Brett Kavanaugh: The Standard For Confirmation Is Not the Standard For Conviction

In my gut, I don’t want to see Brett Kavanaugh confirmed—and not just because Donald Trump wants him on the Supreme Court—that was just the first strike. Listening to the compelling testimony against him was the final nail in the coffin. But my gut was not without its heartburn for feeling that way. I disliked myself for judging a matured man for the offenses of his youth. Even so, his declaration (“I am innocent of this charge”) sounded too much like the famous “I did not have sexual relations with that woman” line. This is not meant to read something into his statement that was not said! Quite the contrary, I think both statements stand for exactly what was said! Every single man on planet earth knew exactly what President Clinton meant by his carefully chosen words—that his penis had not entered her vagina—and he was not lying regardless of what the WASP conservative females claimed. But to me, Kavanaugh’s lead-in with “I am innocent . . .” sounds to me like he is couching this declaration with an implied (but obviously unsaid)  . . . in the eyes of the law . . . qualifier. The first thing that came to my mind when he declared his “innocen[ce]” was that he considered himself a youthful offender back then and therefore is “innocent” today. Equally palpable is a sense that he claims “innocen[ce]” today because “innocent” is the legal presumption until one is proven guilty at a trial by jury.

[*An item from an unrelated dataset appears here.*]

At the Boltzmann equation in PET-MAD, on a structure that the potential relaxed and DFT didn't level, LaBiO3 in R3c (temperature: 300) shows a MLIP-BTE ⟨κ_lat⟩ at 300 K of 1.81 W/m-K, a lattice thermal conductivity along the most conductive direction at 300 K from the Boltzmann transport equation with a machine-learned potential of 1.94 W/m-K, a min. principal κ_L (300 K, BTE, MLIP) of 1.54 W/m-K, a ratio of maximum to minimum directional lattice thermal conductivity at 300 K from the Boltzmann transport equation with a machine learning interatomic potential of 1.26, an average lattice thermal conductivity without isotope scattering at 300 K from the Boltzmann transport equation with a machine-learned interatomic potential of 1.81 W/m-K and a mean relative phonon linewidth at 300 K (BTE, machine-learning potential) of 7.65 %.
At the Boltzmann equation in PET-OMat, on a structure that the potential relaxed and DFT didn't level, NiSnSi₂O₇ in C2 (temperature: 300) shows a MLIP-BTE ⟨κ_lat⟩ at 300 K of 4.17 W/m-K, a lattice thermal conductivity along the most conductive direction at 300 K from the Boltzmann transport equation with a machine-learned potential of 5.00 W/m-K, a min. principal κ_L (300 K, BTE, MLIP) of 3.38 W/m-K, a ratio of maximum to minimum directional lattice thermal conductivity at 300 K from the Boltzmann transport equation with a machine learning interatomic potential of 1.48, an average lattice thermal conductivity without isotope scattering at 300 K from the Boltzmann transport equation with a machine-learned interatomic potential of 4.20 W/m-K and a mean relative phonon linewidth at 300 K (BTE, machine-learning potential) of 2.60 %.
Measurements on CdSnP2 (chalcopyrite, I-42d) find a thermal conductivity of 14 W/(m K) (300 K). According to Boltzmann equation in PET-MAD, on a structure that the potential relaxed and DFT didn't, CdSnP₂ in P4̄m2 (temperature: 300) has a MLIP-BTE ⟨κ_lat⟩ at 300 K of 20.98 W/m-K, a lattice thermal conductivity along the most conductive direction at 300 K from the Boltzmann transport equation with a machine-learned potential of 21.40 W/m-K, a min. principal κ_L (300 K, BTE, MLIP) of 20.14 W/m-K, a ratio of maximum to minimum directional lattice thermal conductivity at 300 K from the Boltzmann transport equation with a machine learning interatomic potential of 1.06, an average lattice thermal conductivity without isotope scattering at 300 K from the Boltzmann transport equation with a machine-learned interatomic potential of 22.47 W/m-K and a mean relative phonon linewidth at 300 K (BTE, machine-learning potential) of 0.45 %.
According to Boltzmann equation in PET-OMat, on a structure that the potential relaxed and DFT didn't, inverse spinel NiAl₂O₄ in Imma (temperature: 300) (remark: without scattering by spins) has a MLIP-BTE ⟨κ_lat⟩ at 300 K of 31.58 W/m-K, a lattice thermal conductivity along the most conductive direction at 300 K from the Boltzmann transport equation with a machine-learned potential of 32.10 W/m-K, a min. principal κ_L (300 K, BTE, MLIP) of 30.97 W/m-K, a ratio of maximum to minimum directional lattice thermal conductivity at 300 K from the Boltzmann transport equation with a machine learning interatomic potential of 1.04, an average lattice thermal conductivity without isotope scattering at 300 K from the Boltzmann transport equation with a machine-learned interatomic potential of 32.35 W/m-K and a κ_ph(300 K) along a from Boltzmann transport with a machine-learned force field of 30.97 W/m-K.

So did I think he in fact assaulted Christine Blasey-Ford? Yes, I did.

Did I think that an offense of his youth should disqualify him some thirty-plus years later? Not necessarily . . . and that is what caused my heartburn.

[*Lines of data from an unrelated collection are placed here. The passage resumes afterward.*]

DFT results

Compound & Symmetry & System & Theory & Remark & Result & experiment \\
\hline
tetragonal BaO$_{6}$SrTi$_{2}$ & P4/mmm, no. 123 & biaxially strained by +1.5% in the (100) plane & r2SCAN+rVV10 & - & theoretical minimum direct band gap 2.365 eV & BaO6SrTi2 (alloy, Pm-3m): smallest direct gap = 3.96 eV (film, optical transmittance) \\
hexagonal CdS & P6$_{3}$mc, no. 186 & at the lattice parameters of CdSe & MACE-MPA-0 (machine-learned potential) & without LO-TO splitting & highest Γ-point phonon frequency 227 cm^-1 & CdS (F-43m): highest zone-centre phonon = 246 cm⁻¹ (film, 4.1 nm, 100 K, in situ resonant Raman) \\
orthorhombic AlIn$_{2}$Sb$_{3}$ & Imm2, no. 44 & - & HSE06@PBE & - & theoretical minimum direct band gap 0.880 eV & - \\
In2MnTiTe4 & I-42m & - & PBEsol & - & enthalpy of formation -0.2 eV/atom & - \\
In2GaAlO6 & R3, no. 146 & - & PBE+D3 & - & theoretical minimum direct band gap 1.885 eV & - \\
V2WMoTe8 & P3m1 & -1% biaxial strain in the (0001) plane & PBE & - & mean density of states in a window of roughly ±0.4 eV centred on E$_{F}$ 0.294 states/eV per atom; spin polarization near the Fermi level -19.15 %; largest on-site spin moment 1.223 Bohr magnetons & - \\
cubic FeSi & Pm-3m, no. 221 & - & LDA & doubtful & mean density of states in a window of roughly ±0.2 eV centred on E$_{F}$ 0.228 states/eV per atom; average band velocity magnitude at E$_{F}$ 2.290 10⁵ m/s & - \\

Today, however, I have a new take on it in the wake of Senator Susan Collins’ (R-ME) forty-minute speech on the Senate floor. It sounded to me as though Senator Collins also believes that Kavanaugh in fact perpetrated the alleged offense but that she (and she a woman no less!) justifies her endorsement on the basis that the evidence would not be sufficient to convict him if a trial had taken place. But this logic has a problem. See, if Kavanaugh had been tried and convicted, that would have disqualified him from service as a judge at any level even though the facts be ancient history. So how then is it any different if he were never tried? A conviction should not ensue lest an offense be found to have occurred. Yes, the disqualification flows from the conviction, but the conviction flows from the offense. Thus, disqualification does not flow at all without the offense. So if I/we am/are convinced that the offense in fact occurred, yes Kavanaugh should be disqualified from service as a Supreme Court justice. I do not suggest that we abandon the criteria of conviction but revoking one’s liberty and denying one’s confirmation are wholly different matters. I guess what I’m saying is that, as harsh as it is to hold a person accountable today for the unconvicted offenses of one’s youth is unpalatable, but I just can’t see the lack of a conviction as being the bright-line that Senator Collins would make it out to be.

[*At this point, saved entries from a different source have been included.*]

Calculated properties

r2SCAN gives Li3H3I2ClBr3 in Cm, monoclinic ((001)-plane biaxial strain: -0.5%) (remark: without LO-TO splitting) a highest-frequency Γ mode without LO–TO splitting of 2749 1/cm.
First-principles data

## NiW, (110)-cut slab, ≈9-Å-thick layer
PBE results
work function: 4.39 eV

## trigonal Ga₄TeSe₂S (P3m1), neutral Te antisite on the S site (Te_S), 32-atom cell, chemical potentials of the pure elements
PBE+D4 results
remark: doubtful: it includes the strain energy of another functional's geometry
formation energy: 0.71 eV

## monoclinic TaVO₅ (P2₁/m), (010) slab, film 3.7 angstroms in thickness
PBE results
mean distance to the nearest neighbour: 1.757 Å
distance between the film's outermost nuclei: 2.194 Å
shortest distance between two atoms: 1.619 Å

## tetragonal Ti₂V₂Mn₂FeCo (P4mm)
PBEsol results
net magnetic moment: 0.08 μB per atom

## monoclinic Pb₂ZrTiO₆ (PZT 50/50) (Pm), N incorporated on the O sublattice (N_O) (next to 2 Zr), site fraction 1/18
PBE results
substitution energy: 5.11 eV

## rhombohedral TlBiTe₂ (thallium bismuth telluride) (R-3m), (10-10) slab, film 7.9 angstroms in thickness
r2SCAN results
electron affinity: 4.36 eV

## InAl2Sb3 (I-4m2)
PBEsol results
lattice constant a: 4.446 Å
lattice constant c: 18.81 Å

## monoclinic ordered WS₁.₅Se₀.₅ (P2/m), freestanding sheet, thickness of 4 layers
PBE0@PBE results
ionization potential: 5.37 eV

## zinc blende cadmium selenide, Ag incorporated on the Cd sublattice (Ag_Cd), site fraction 1/16
PBE results
remark: doubtful
net spin moment of the cell: 0.137 μB
largest spin moment on one atom: 0.016 μB

## R-niobium pentoxide
PBE results
calculated band gap: 2.46 eV
expt.: Nb2O5 (phase not stated): band gap = 3.4 eV (n-type)

## rhombohedral In₂CTe (R3m)
PBE results
remark: without LO-TO splitting
highest zone-center phonon frequency: 481 cm⁻¹

## triclinic Ga₃AlAs₂P₂ (P1), Pb incorporated on the Ga sublattice (Pb_Ga) (site 3 of 3), site fraction 1/12
HSE06 results
remark: doubtful
net spin moment of the cell: 0.000 μB
largest spin moment on one atom: 0.000 μB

N.B. – it flows naturally to ask why Kavanaugh should be permitted to continue serving as a federal judge in light of the foregoing. I think that he should not have been confirmed for any federal judgeship but since he was confirmed (albeit in ignorance of what is now known), it would seem that federal judges ight only be impeachable for conduct occurring while in office. Now, if it can be proven that Kavanaugh perjured himself before the Senate then that would be basis for impeachment, but short of that his current judgeship would seem to be safe.